> **TO DO**:
Using the article about Scott Pruitt and the EPA, answer these questions in full sentences.
(a) Which agency is the Trump administration set to subject to "dramatic and devastating cuts"?
(b) On what date did Trump sign the executive order aimed at dismantling the Clean Power Plan?
(c) How many fewer premature deaths a year did the Obama administration claim there would be by 2030?

> **PASSAGE SHOWN**:

# # # # # # #

EPA Administrator Scott Pruitt Unfazed By Deadly Nature Of His Ideological Agenda
With President Donald Trump’s administration set to make dramatic and devastating cuts to the Environmental Protection Agency (EPA) and further cutback federal environmental regulations, the agency’s newly confirmed administrator Scott Pruitt shrugs off concerns about the millions of Americans who will likely become sick as a result. He also ignores the risk that thousands of Americans may die as a result of the administration’s actions, which he fervently supports.
An executive order aimed at dismantling the EPA’s Clean Power Plan was signed by Trump on March 28. Pruitt, as Oklahoma attorney general, sued the EPA over the Clean Power Plan because he considered it “overreach” for the federal government to impose limits on carbon pollution from coal and gas power power plants. But President Barack Obama’s administration claimed by 2030 there would be “90,000 fewer asthma attacks a year, 300,000 fewer missed work and school days, and 3,600 fewer premature deaths a year.” The plan would be good for public health.

# # # # # # #

> **DATA SECTION**:
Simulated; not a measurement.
{"formula": "RbCeScCl6", "space_group": "C2/c", "property": "effective masses", "method": {"name": "r²SCAN+U without spin–orbit coupling or phonons, as the bare bands' conductivity masses, averaged over each edge's carriers at 300 K", "program": "The DFT code and BoltzTraP2 26.3.1"}, "notes": ["A carrier's mass is the harmonic mean over directions.", "The distance to the next band is the least at one k-point, among the states within 0.1 eV of the edge.", "A density-of-states mass is that of one band with both spins which would hold as many carriers.", "The moments are held in their order, which a real crystal may have lost at 300 K. Another order, even of nearly the same energy, can halve or double a heavy mass.", "Values are capped at 50 mₑ. A heavier mass is only rough, and the interpolation's noise can make it far too light.", "These masses can depend strongly on the U, and with the same U two codes differed by a quarter in one of our tests. Real carriers in such a crystal may hop as small polarons, which are left out.", "Coordinates of k are in the reciprocal axes of the conventional cell.", "The remaining notes are on the crystal's structure and ground state.", "r²SCAN+U can choose the wrong magnetic order, or give one to a crystal that really has none."], "caution": "Some of these results are doubtful; see the notes after them.", "structure": {"cell": {"a": 7.009, "b": 11.898, "c": 14.617, "beta": 91.11}, "sites": [["Rb", "4a", 0, 0, 0], ["Ce", "4e", 0, 0.3456, 0.25], ["Sc", "4e", 0, 0.6589, 0.25], ["Cl", "8f", 0.1304, 0.4836, 0.6368], ["Cl", "8f", 0.1587, 0.186, 0.6493], ["Cl", "8f", 0.1959, 0.1742, 0.1513]], "relaxed_in": "r²SCAN+U (U = 1 eV on Ce)", "starting_structure": "a calculated one from the Alexandria database"}, "values": {"electron_mass_mₑ": 33, "electron_masses_by_direction_mₑ": {"along a": 17, "along b": 36, "normal to the ab plane": "over 50"}, "electron_density_of_states_mass_mₑ": 11, "effective_density_of_conduction_states_at_300_K_per_cm3": 9e+20, "conduction_bottom_at": "near k = (0.52, 0, −0.16)", "distance_to_the_next_conduction_band_of_its_spin_eV": 0.0, "distance_to_the_conduction_bottom_of_the_other_spin_eV": 0.57, "hole_mass_mₑ": 7.3, "hole_masses_by_direction_mₑ": {"along b": 3.6, "at 14° from a": 9.2, "at 14° from the normal to the ab plane": 45}, "hole_density_of_states_mass_mₑ": 4.2, "effective_density_of_valence_states_at_300_K_per_cm3": 2.2e+20, "valence_top_at": "Γ", "distance_to_the_next_valence_band_of_its_spin_eV": 0.0, "distance_to_the_valence_top_of_the_other_spin_eV": "over 3"}, "ground_state": {"method": "r²SCAN+U", "program": "dft", "energy_above_hull_meV_per_atom": 42, "magnetic_order": "ferromagnetic", "kind_of_order_is_decided_in_this_method": false}, "notes_on_the_results": {"notes": ["Electrons, whose edge lies at a point near k = (0.52, 0, −0.16): 16.9 mₑ along a, 35.6 along b and 370 normal to the ab plane, with a harmonic mean of 33.4. Their density-of-states mass, that of one band with both spins which would hold as many carriers as all their valleys do, is 10.9 mₑ. At the edge's own wavevector, the next band of its spin lies 0.01 eV higher. Among the states within 0.1 eV of the edge, that vertical distance falls to zero. The other spin's edge lies about 0.57 eV higher.", "Holes, whose edge lies at Γ: 3.56 mₑ along b, 9.24 at 14° from a and 45.2 at 14° from the normal to the ab plane, with a harmonic mean of 7.30. Their density-of-states mass, that of one band with both spins which would hold as many carriers as all their valleys do, is 4.20 mₑ. At the edge's own wavevector, the next band of its spin lies 0.04 eV lower. Among the states within 0.1 eV of the edge, that vertical distance falls to zero. The other spin's edge lies about 4.61 eV lower.", "HSE06 puts the conduction bottom at zone-boundary point k = (0.5, 0.5, 0), so the electrons' masses may differ from these.", "The gap of these bands, 0.38 eV, is well under HSE06's, 1.40, so their edges may be other states than the real ones, or have other shapes.", "The conduction band may be cerium's 4f, which r²SCAN misplaces.", "The remaining notes are on the crystal's structure and ground state.", "The crystal's relaxation began in space group P-31c with 18 atoms in the primitive cell, and didn't keep that symmetry.", "The magnetic order is undecided, since the lowest states are too close to rank with confidence.", "The gap depends on the order: in r²SCAN+U and on the same k-points, another state, with opposed spins and no net moment, has a gap that is 0.10 eV wider.", "The crystal has moments on Sc, which has no U, and in our tests on such compounds the gap in r²SCAN+U was typically a third of HSE06's."], "on_the_method": {"known_error": "We have no test on magnets or on bands as narrow as its electrons' and holes', whose masses depend strongly on the functional and the U, and whose real carriers often hop as small polarons."}}, "run_times": {"this_property": ["r²SCAN+U single point with band energies, 5 runs (18 atoms, 80 k-points, spin-polarised): from 49 s (bands at 32 k-points) to 4.9 min (bands at 320 k-points) on 16 vCPUs, summing to 16 min.", "BoltzTraP2, band interpolation and Boltzmann transport (18 atoms, 10 bands, 151 irreducible k-points): 3 s on 4 vCPUs (Intel Xeon).", "Together these used 4.2 vCPU-hours."]}}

# # # # # # #

> **WRITTEN ANSWER**:
(a) The Trump administration is set to make those cuts to the Environmental Protection Agency (EPA).
(b) Trump signed the executive order on March 28.
(c) The Obama administration claimed there would be 3,600 fewer premature deaths a year by 2030.